▸ **Task brief**
In the email exchange about whether something can come from nothing, which name does Ham give when he says that he was wrong?

━━━ Excerpted passage

Hey Ham,

On Sun, Apr 3, 2011 at 10:56 AM, Ham Priday <[email protected]> wrote:
> Hi Mark --
>
> On Sun, Apr 3, 2011 at 2:09 AM, Mark "118" <[email protected]> wrote:
[Mark in a previous incarnation]
>> I wouldn't get too enamoured with something that Pythagora's is said
>> to have said.  Once you restrict yourself that way, you diminish your
>> creativity.  You will find, that our intellectual constructs actually
>> do come from nothing.  If not, where do they come from?  Can you
>> point to their origins?  Can you state where it is that your sense of self
>> comes from?
>
[Ham's clarification]
> Actually I was wrong; it was Parmenides.  But I do not see the principle
> that 'nothing comes from nothing' and the primary source is 'not-other' as
> "restrictive".   On the contrary, these insights open the door of
> understanding to concepts still regarded as unfathomable or illogical.  That
> they are not empirically verifiable is significant in itself, for if we had
> direct access to metaphysical truth, we would not be free to choose our
> convictions, such as the reality you are in the process of working out for
> yourself.

[Mark]
Yes, I agree, we do need some rules.  However, if you saw Butch
Cassidy and the Sundance Kid, you would know that sometimes breaking
the rules can get one ahead.  If one breaks the rules too often,
however, Los Federales will get you.
>
> I don't understand how can you say intellectual constructs come from
> nothing.  As cognitive creatures, we are all aware of what we experience and
> that we ourselves are the 'knowers'.  So, right from the start, intellection
> and intuition are certainly not operating in a void.  The very first
> intellectual conclusion we make is that what we experience is "real", that
> the things and persons we see around us are the physical objects of reality.

━━━━━━
━━━ Data under study

Monoclinic KZrSbO5 from first principles

KZrSbO5 was modelled from AgZrPO5 (C2/c) by replacing Ag by K, then replacing P by Sb.

How was it computed?
We optimised the atoms and lattice with plane-wave r2SCAN in our DFT code, keeping the symmetry. We then ran the hybrid HSE06 (our DFT code) on the result. For comparison we relaxed it with PBEsol (our DFT code).

Computing times, on virtual CPUs of a shared AMD EPYC server
Method | k-points | One run
r2SCAN (our DFT code) | 5×5×4 | 85 s on 1 CPU
PBEsol (our DFT code) | 5×5×4 | 47 s on 1 CPU
r2SCAN+D3(BJ)-ATM (our DFT code) | 5×5×4 | 70 s on 2 CPUs
HSE06 (our DFT code) | 3×3×2 | 60 s on 1 CPU
DD-RSH-CAM (our DFT code) | 3×3×2 | 90 s on 1 CPU
HSE06+BSE (VASP) | 5×5×4 | not given
One run is the wall time to compute the 16-atom cell from scratch, at fixed geometry with those k-points, plus any analysis of its bands, orbitals and charges, which differs between methods. One run of DD-RSH-CAM (our DFT code) leaves out the run for its permittivity. The time of a method with +BSE in its name includes its semilocal bands and screening, but not the run whose gap it borrows.

Spin-orbit coupling is left out of the properties listed below, though the crystal holds Sb.

Where are the atoms?
data_KZrSbO5
_symmetry_space_group_name_H-M 'C2/c'
_symmetry_Int_Tables_number 15
_cell_length_a 7.331
_cell_length_b 9.758
_cell_length_c 7.765
_cell_angle_alpha 90
_cell_angle_beta 114.2
_cell_angle_gamma 90
loop_
_atom_site_label
_atom_site_fract_x
_atom_site_fract_y
_atom_site_fract_z
O1 0 0.0559 0.75
O2 0.0956 0.2042 0.1049
O3 0.3026 0.071 0.5836
Sb1 0 0.3126 0.25
Zr1 0 0 0
K1 0 0.6755 0.25

K has 7 O at 2.62 to 2.83 Å; Zr has 6 O at 2.02 to 2.16 Å; Sb has 4 O at 1.88 Å.

What does the calculation predict?
Band gap (eV): r2SCAN gives 2.50, HSE06 gives 3.65, PBEsol gives 1.81
Formation energy (eV/atom): r2SCAN gives −2.369, PBEsol gives −2.203
Volume per atom (Å³): r2SCAN gives 15.83, PBEsol gives 15.75
Mean static permittivity: r2SCAN gives 16.2, PBEsol gives 18.6
Bulk modulus (GPa): PBEsol gives 70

━━━━━━

▸ **Solution to this problem**
Parmenides